Discuss ideas about how to solve the problem. Emphasise that, in the planning phase, you want students to say how they would solve the problem, not to actually solve it.

• What strategies will be helpful to solve this problem? (Students might choose diagrams, tables, or equations to model the situation.)
• What is a good way to start solving the problem? Could I make the numbers simpler?
• What are the maths skills I need to work this out?
• What tools (digital or physical) could help my investigation?

Take action

Allow students time to work through their strategy and find a solution to the problem.

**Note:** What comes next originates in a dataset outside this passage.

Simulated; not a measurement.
{"formula": "SrPt5Ge3", "space_group": "Cmcm", "property": "Bader charges", "method": {"name": "r²SCAN, with Bader's analysis of the density", "program": "our DFT code", "known_error": "In our tests on over 100 crystals, our DFT code's and VASP's mean charges of an element differed by 0.01 e in the median, and by about 0.3 e at most, in perchlorates, where our DFT code's match a calculation with all the electrons."}, "notes": ["Sites are numbered by element in the order of the structure's list, and are given only where an element's atoms differ by 0.05 e or more.", "A Bader charge is not an oxidation state: in a salt it's usually smaller, and in an alloy it also counts how the atoms share the space.", "Our own script averages the atoms' charges, and gives any maximum of the density on a bond between two like atoms of a non-metal or metalloid to those atoms.", "Electrons between the atoms, as in an electride, count as an atom's unless the density has a maximum there.", "The values leave out spin–orbit coupling."], "caution": "The crystal's structure or ground state is in some doubt; see the notes after the results.", "values": {"mean_charges_e": {"Sr": 1.5, "Pt": -0.63, "Ge": 0.55}, "charges_of_unlike_sites_e": {"Pt1": -0.54, "Pt2": -0.66, "Pt3": -0.65, "Ge1": 0.51, "Ge2": 0.57}, "mean_basin_volumes_Å3": {"Sr": 19.3, "Pt": 20.8, "Ge": 14.4}}, "structure": {"cell": {"a": 3.99, "b": 12.901, "c": 12.927}, "sites": [["Sr", "4c", 0, 0.1556, 0.25], ["Pt", "4a", 0, 0, 0], ["Pt", "8f", 0, 0.2031, 0.576], ["Pt", "8f", 0, 0.4506, 0.1446], ["Ge", "4c", 0, 0.8861, 0.25], ["Ge", "8f", 0, 0.3826, 0.5409]], "relaxed_in": "r²SCAN", "starting_structure": "a calculated one from the Alexandria database"}, "ground_state": {"method": "r²SCAN", "program": "our DFT code", "energy_above_hull_meV_per_atom": 8, "magnetic_order": "none"}, "notes_on_the_results": {"notes": ["The remaining notes are on the crystal's structure and ground state.", "The crystal lies 8 meV per atom above another structure of this formula, one built by analogy with a form of CePt₅Ge₃, in space group Pnma."]}, "run_times": {"this_property": ["Our DFT code, r²SCAN single point with Bader charges (18 atoms, 324 k-points): 23 s on 16 vCPUs (AMD EPYC)."]}}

• Am I recording my working in a systematic way so I do not miss anything important?
• Is my diagram or table showing a pattern?
• How might I describe the pattern? 
• Does the pattern help me to answer the question?
• Have I thought about how the average ages for births and deaths affect my answer? 
• How do my results look different to others? Why could this be?
• Does my solution make sense? Does it match my estimation?
• Is there another possible answer or way to solve it?

Convince yourself and others

Allow students time to check their answers, and then either have them pair share with other groups or ask for volunteers to share their solution with the class.

• What is the solution? 
• Is my working clear for someone else to follow?
• Have I considered all the conditions in the problem?
• How would I convince someone else that I am correct?
• What connections can I see to other situations? 
• Could my strategies be applied to other problems or to this problem if the conditions were changed? How?
• Which ideas or tools worked well in my investigation?
• What could I try differently next time?
• What could I find out next?